- **Exercise requirements**: Below are records; reproduce exactly the lines from the one that has "included) 0.38 eV |" through the one that has "reactants) 0.74 eV |", ends included, and nothing more.

- **Exercise inputs**:

***

Calculated properties

We ran GAM on WSSe in P3m1 (P3m1-type order, 33% pairs of dissimilar atoms) (remark: doubtful: it includes the strain energy of another functional's geometry) and found that its E_rel (reference: P3m1 ordering, 13% unlike pairs) is 0.047 meV/atom. When Li2BaNb2O7 in I4/mmm is calculated with TASK, the hole effective mass (harmonic mean over directions) is 1.611 m₀. When Cd6La2SiGe in Amm2 is calculated with SG4, the calculated electronic band gap is 0.00 eV. We ran revTPSS on BaPdS3 in P63/mmc and found that its calculated smallest direct gap is 0.507 eV. When CrVO4 in C2/m is calculated with PBEsol, the maximum atom-resolved spin moment is 2.152 Bohr magnetons. Experimentally, CrVO4 (Cmcm) has an ordered moment of 2.1 μB (powder, for Cr, 4.2 K, low-resolution neutron diffraction). When Bi2TiHf3As2 in P3m1 is calculated with r²SCAN, the near-Fermi-level density of states (DOS, window half-width ≈ 0.4 eV) is 0.349 states/eV per atom. When RhSb2 in P21/c (+1.2% uniaxial strain along [100]) is calculated with PET-MAD-S 1.6 (machine-learned potential), the cell volume per atom is 22.4 A^3/atom. Experimentally, unstrained RhSb2 (P21/c) has a volume of 21.58 Å³/atom (diffraction). We ran PET-MAD-S 1.6 (machine-learned potential) on CdRb2GeSe4 in I-4 and found that its incompressibility is 24 GPa. We ran HSE06 on AgRbF6 in R-3 (remark: doubtful: two programs disagree under PBEsol) and found that its calculated smallest direct gap is 3.771 eV and its hole effective mass (harmonic mean over directions) is 5.389 m₀. When SnMo2Se8 in P-3m1 is calculated with rVV10, the elastic stiffness coefficient c33 is 30.82 GPa, the elastic stiffness coefficient c44 is 8.68 GPa and the Poisson's ratio from the Hill-averaged bulk and shear moduli is 0.422. We ran OFR2 on NbTa2Fe3 in P4/mmm and found that its cell volume per atom is 14.0 A^3/atom. When RuCoP2 in P2_1/m is calculated with r²SCAN, the calculated electronic band gap is 0.00 eV. When AlInPSb in P3m1 is calculated with LDA, the near-Fermi-level density of states (DOS, window half-width ≈ 0.2 eV) is 0.083 states/eV per atom. When Cu4Se3 in I41/amd is calculated with PBEsol+DMFT, the largest local d moment surviving at long times in the paramagnet is 0.017 Bohr magnetons, the largest equal-time local magnetic moment of any d shell is 0.320 Bohr magnetons and the quasiparticle mass enhancement is 1.002. When NbTi2VO8 in Cmm2 is calculated with optB88-vdW, the total magnetic moment per atom is 0.17 μ_B/atom. When Sn3Pb3S4Se2 in P3m1 (-3% uniaxial strain parallel to [11-20]) is calculated with HSE06 (remark: doubtful: the cells may differ in a second way, such as a distortion that only some of them made, so their differences needn't come from the stated change), the cell volume per atom is 26.6 A^3/atom. We ran r²SCAN+rVV10 on CrP2Se6 in R3 and found that its total magnetic moment per atom is 0.22 μ_B/atom. When HgCdSeTe in R3m is calculated with r²SCAN, the lowest zone-center optical phonon frequency (negative if imaginary) is 22.13 cm^-1. When WAl5 in R32 (+2% biaxial strain in the (10-10) plane) is calculated with r²SCAN, the cell volume per atom is 15.6 A^3/atom. We ran r²SCAN on PbAs in P-3m1 and found that its near-Fermi-level density of states (DOS, window half-width ≈ 0.2 eV) is 0.273 states/eV per atom and its Fermi velocity averaged over the Fermi surface is 6.777 10⁵ m/s. We ran MACE-MPA-0 (machine-learned potential) on In4RhLa2Si2 in I4/mmm and found that its cell volume per atom is 24.1 A^3/atom. When Cu2Ag2Ni3 in C2/m is calculated with HSE06 (remark: doubtful: it relaxed to a cell whose proportions differ from the given one's by over 8%), the near-Fermi-level density of states (DOS, window half-width ≈ 0.2 eV) is 0.263 states/eV per atom, the spin polarisation in the vicinity of the Fermi level is -14.48 % and the maximum atom-resolved spin moment is 0.984 Bohr magnetons. When C4H5F3O3 in P-1 (at a pressure of 3 GPa) is calculated with HSE06+BSE, the lowest direct exciton binding energy is 3.850 eV, the optical gap (lowest bright exciton) is 5.446 eV and the refractive index at λ = 589 nm from the Bethe–Salpeter equation is 1.612. We ran PBEsol on GaSc5P6 in P4/mmm and found that its cell volume per atom is 18.0 A^3/atom. When AlMnB in C2/m (+3.6% (001) biaxial strain) is calculated with r²SCAN+rVV10 (remark: doubtful: the gap is so narrow that the bands may be crossed or inverted), the calculated electronic band gap is 0.07 eV. We ran PBEsol+SOC on C14H24CoN2O15As4 in C2/c and found that its total magnetic moment per atom is 0.05 μ_B/atom. When ordered Al0.6In0.4N in Immm is calculated with r²SCAN (remark: without LO-TO splitting), the highest-frequency Γ mode without LO–TO splitting is 748 cm^-1. When InAsSTe2 in Imm2 is calculated with PBEsol, the ΔEf is -0.06 eV/atom. We ran GFN1-xTB (tight binding) on B4N2PAs in Cm (remark: doubtful: it relaxed to a cell whose proportions differ from the given one's by over 8%) and found that its cell volume per atom is 9.9 A^3/atom. When C2N4O4S3 in C2/c (-3% (001) biaxial strain, out-of-plane dimension fixed) is calculated with LDA, the hole effective mass (harmonic mean over directions) is 4.732 m₀. We ran PET-OMAD-S (machine-learned potential) on Pt3NiSi8 in Pm-3m (+2.4% (110) biaxial strain) and found that its strain energy Es is 7.181 meV/atom and its mean in-plane stress (negative in compression) is 3.439 GPa. We ran HISS on Sn2AuCu9 in P4/mmm (in the Pd9AuSn2 lattice) and found that its calculated electronic band gap is 0.00 eV.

| Crystal | Case | Method | Remark | Result |
|---|---|---|---|---|
| bare Ru(0001) slab | reaction Ru(tmm)(CO)3 → Ru(tmm)(CO)2* + CO* (Ru(tmm)(CO)3 = tricarbonyl(trimethylenemethane)ruthenium), 1.01 nm² supercell | r2SCAN+rVV10 | this method missed its lab check on barriers; an unconfirmed saddle; the adsorbed molecule has a nearly broken bond | activation barrier (from the adsorbed state) 0.23 eV |
| (0001) surface of β-Si3N4 with 6.0 NH2 nm⁻² and 6.0 NH nm⁻² | etch step (*N)2(*NH)SiF + H2O(g) → (*N)2SiF(OH)···*NH2 (H2O adding across the Si-N back bond (to *NH)), 1.50 nm² surface cell | RPBE//r2SCAN+rVV10 | r2SCAN+rVV10 missed its lab check on barriers | activation barrier (from the adsorbed state) 2.11 eV; transition-state energy (relative to the separated reactants) 1.96 eV; reverse barrier 0.72 eV |
| hydrogen-terminated Si(001)-2×1 surface with SB steps in the rebonded configuration | reaction AsH3(g) + H* → AsH2* + H2(g) (exchange with a surface group; the two bonds swap partners) at a surface Si atom that is rebonded to a step, 4.73 nm² surface cell | rev-vdW-DF2//r2SCAN+rVV10 | not checked against measurements; a lower path may exist | activation barrier (from the adsorbed state) 1.94 eV; transition-state energy (relative to the separated reactants) 1.70 eV; reverse barrier (from the adsorbed products) 2.18 eV; overall barrier (largest rise from any state to a later one, desorption included) 1.94 eV |
| hydroxylated (0001) surface of α-quartz SiO2 with 9.7 geminal Si-OH groups per nm² | etch step (*O)2SiF(OH) + HF(g) → (*O)2SiF2 + H2O(g) (HF replacing OH), 1.44 nm² surface cell | HSE06-D3(BJ)//r2SCAN+rVV10 | r2SCAN+rVV10 missed its lab check on barriers | activation barrier (from the adsorbed state) 1.12 eV; transition-state energy (relative to the separated reactants) 0.60 eV; reverse barrier (from the adsorbed products) 0.71 eV |
| OH-covered a-InGaZnO4 with 6.9 OH sites per nm² | reaction O-H* + SiCl4 → O-SiCl3* + HCl (first ligand exchange), 1.16 nm² supercell | rev-vdW-DF2//r2SCAN+rVV10 | r2SCAN+rVV10 missed its lab check on barriers; a higher saddle may lie on the way; one patch of a glass that a learned potential made | activation barrier (from the adsorbed state) 0.38 eV; transition-state energy (relative to the separated reactants) -0.54 eV; reverse barrier (from the adsorbed products) 0.56 eV; overall barrier (largest rise from any state to a later one, desorption included) 0.38 eV |
| Si0.5Ge0.5(100) 2×1 with a single H bonded to each dimer atom | etch step (*Ge)2(*GeH)SiH + HF(g) → (*Ge)2SiHF + *GeH2 (HF breaking the Si-Ge dimer bond), Si site with initial d(Si–H) = 1.49 Å and d(Si–Ge) = 2.38, 2.39, 2.44 Å, 1.22 nm² supercell | HSE06-D3(BJ)//r2SCAN+rVV10 | r2SCAN+rVV10 missed its lab check on barriers; one random arrangement of the alloy | activation barrier (from the adsorbed state) 1.54 eV; transition-state energy (relative to the separated reactants) 1.36 eV; reverse barrier 2.35 eV; overall barrier (largest rise from any state to a later one) 1.54 eV |
| hydroxylated HfO2 (monoclinic) (-111), 2.3 terminal + 2.3 bridging OH/nm^2 | reaction O-H* + (O)2Hf(C5H5)(NMe2)* → (O)3Hf(C5H5)* + HNMe2 (later ligand exchange; following O-H* + HfCp(NMe2)3 → O-Hf(C5H5)(NMe2)2* + HNMe2 and then O-H* + O-Hf(C5H5)(NMe2)2* → (O)2Hf(C5H5)(NMe2)* + HNMe2; the grafted Hf is bonded to three O of the surface), 1.31 nm² surface cell | rev-vdW-DF2//r2SCAN+rVV10 | r2SCAN+rVV10 missed its lab check on barriers | activation barrier 1.31 eV; reverse barrier (from the adsorbed products) 1.28 eV; overall barrier (largest rise from any state to a later one, desorption included) 1.31 eV |
| amorphous TiO2 with 4.1 OH per 100 Å² of surface | reaction Mo(cht)(CO)3 → Mo(cht)(CO)2* + CO (Mo(cht)(CO)3 = tricarbonyl(cycloheptatriene)molybdenum), 1.46 nm² supercell | rev-vdW-DF2//r2SCAN+rVV10 | r2SCAN+rVV10 missed its lab check on barriers; one patch of a glass that a learned potential made | activation barrier (from the adsorbed state) 1.63 eV; transition-state energy (relative to the separated reactants) 0.74 eV |
| HfF4 (100) with one HfF4 unit added | ligand transfer F* + Hhfac → hfac* + HF, which hands hfac to the added Hf atom (originally bonded to 6 F), 1.52 nm² surface cell | ωB97M-V//r2SCAN+rVV10 | r2SCAN+rVV10 missed its lab check on barriers; a lower path may exist | activation barrier (from the adsorbed state) 0.77 eV; transition-state energy (relative to the separated reactants) -0.49 eV; reverse barrier (from the adsorbed products) 0.35 eV |
| a-Si4O5N2 | reaction Si-N + NH3 → Si-NH2 + H-N of one molecule with one Si-N bond, N bound to 3 Si is displaced from Si with 1 O and 3 N ligands, at a single representative 1.71 Å bond forming Si–N–Si angles of 113° and 119° | r2SCAN+rVV10 | barely checked against measurements; a learned potential made the glass; other bonds change too; probably about 0.2 eV too low, to judge by coupled cluster on molecules; includes the molecule's move from another atom, where it may react more easily; the attacked bond doesn't fully break | activation barrier (from the molecule's lowest state beside the bond) 2.56 eV |
| amorphous Ta2O5 with 4.7 OH per 100 Å² of surface | reaction O-H* + Hf(MeCp)2Me(OMe) → O-Hf(MeCp)2(OMe)* + CH4 (Hf(MeCp)2Me(OMe) = methoxo(methyl)bis(methylcyclopentadienyl)hafnium), 1.27 nm² supercell | rev-vdW-DF2//r2SCAN+rVV10 | r2SCAN+rVV10 missed its lab check on barriers; one patch of a glass that a learned potential made; the adsorbed molecule has a nearly broken bond; the slab has a lower form | activation barrier (from the adsorbed state) 0.53 eV |
| clean amorphous Al2O3 surface | etch step HF(g) → F (on 1 Al) + H (on 1 O) (HF splitting its H-F bond, starting over Al and O), 1.11 nm² surface cell | r2SCAN+rVV10 | not checked against measurements; no saddle was found; one patch of a glass that a learned potential made; the barrier from the intact adsorbed state is unknown | activation barrier (from the start of the path) 0.00 eV |
| bare Mo(110) slab | reaction C6H6N* + H2O → aniline + OH* at a full inhibitor layer of aniline (bound by aniline → C6H6N* + ½ H2; 2.6 per nm²), 1.54 nm² supercell | optB88-vdW//r2SCAN+rVV10 | r2SCAN+rVV10 missed its lab check on layers' densities and losses | activation barrier (from the adsorbed state) 1.35 eV; transition-state energy (relative to the separated reactants) 1.07 eV; reaction energy (from the separated reactants to the adsorbed products) 0.59 eV; reaction energy (from the separated reactants to the separated products) 1.59 eV; reaction energy (from the separated reactants to the separated products, with the surface annealed) 1.01 eV; desorption energy of the gaseous product 1.01 eV |
| bare Pt(111) slab | reaction AcOH → OAc* + H* (by O-H scission; AcOH = acetic acid), 1.07 nm² supercell | rev-vdW-DF2//r2SCAN+rVV10 | r2SCAN+rVV10 missed its lab check on barriers; its electronic state is in doubt | activation barrier (from the adsorbed state) 0.60 eV; transition-state energy (relative to the separated reactants) -0.05 eV |
| clean Ge(001)-2×1, strained by −3.0% in its plane | reaction Ge2H6(g) → GeH3* + GeH3* (dissociative adsorption; the two halves go to facing atoms of two dimer rows) at whichever two nearby dimer atoms give the lowest path (bare Ge and bare Ge), 2.41 nm² cell | rev-vdW-DF2//r2SCAN+rVV10 | r2SCAN+rVV10 missed its lab check on barriers | activation barrier (from the adsorbed state) 0.65 eV; transition-state energy (relative to the separated reactants) 0.16 eV; reverse barrier 1.31 eV; overall barrier (largest rise from any state to a later one) 0.65 eV |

***

- **Exercise solution**:
| OH-covered a-InGaZnO4 with 6.9 OH sites per nm² | reaction O-H* + SiCl4 → O-SiCl3* + HCl (first ligand exchange), 1.16 nm² supercell | rev-vdW-DF2//r2SCAN+rVV10 | r2SCAN+rVV10 missed its lab check on barriers; a higher saddle may lie on the way; one patch of a glass that a learned potential made | activation barrier (from the adsorbed state) 0.38 eV; transition-state energy (relative to the separated reactants) -0.54 eV; reverse barrier (from the adsorbed products) 0.56 eV; overall barrier (largest rise from any state to a later one, desorption included) 0.38 eV |
| Si0.5Ge0.5(100) 2×1 with a single H bonded to each dimer atom | etch step (*Ge)2(*GeH)SiH + HF(g) → (*Ge)2SiHF + *GeH2 (HF breaking the Si-Ge dimer bond), Si site with initial d(Si–H) = 1.49 Å and d(Si–Ge) = 2.38, 2.39, 2.44 Å, 1.22 nm² supercell | HSE06-D3(BJ)//r2SCAN+rVV10 | r2SCAN+rVV10 missed its lab check on barriers; one random arrangement of the alloy | activation barrier (from the adsorbed state) 1.54 eV; transition-state energy (relative to the separated reactants) 1.36 eV; reverse barrier 2.35 eV; overall barrier (largest rise from any state to a later one) 1.54 eV |
| hydroxylated HfO2 (monoclinic) (-111), 2.3 terminal + 2.3 bridging OH/nm^2 | reaction O-H* + (O)2Hf(C5H5)(NMe2)* → (O)3Hf(C5H5)* + HNMe2 (later ligand exchange; following O-H* + HfCp(NMe2)3 → O-Hf(C5H5)(NMe2)2* + HNMe2 and then O-H* + O-Hf(C5H5)(NMe2)2* → (O)2Hf(C5H5)(NMe2)* + HNMe2; the grafted Hf is bonded to three O of the surface), 1.31 nm² surface cell | rev-vdW-DF2//r2SCAN+rVV10 | r2SCAN+rVV10 missed its lab check on barriers | activation barrier 1.31 eV; reverse barrier (from the adsorbed products) 1.28 eV; overall barrier (largest rise from any state to a later one, desorption included) 1.31 eV |
| amorphous TiO2 with 4.1 OH per 100 Å² of surface | reaction Mo(cht)(CO)3 → Mo(cht)(CO)2* + CO (Mo(cht)(CO)3 = tricarbonyl(cycloheptatriene)molybdenum), 1.46 nm² supercell | rev-vdW-DF2//r2SCAN+rVV10 | r2SCAN+rVV10 missed its lab check on barriers; one patch of a glass that a learned potential made | activation barrier (from the adsorbed state) 1.63 eV; transition-state energy (relative to the separated reactants) 0.74 eV |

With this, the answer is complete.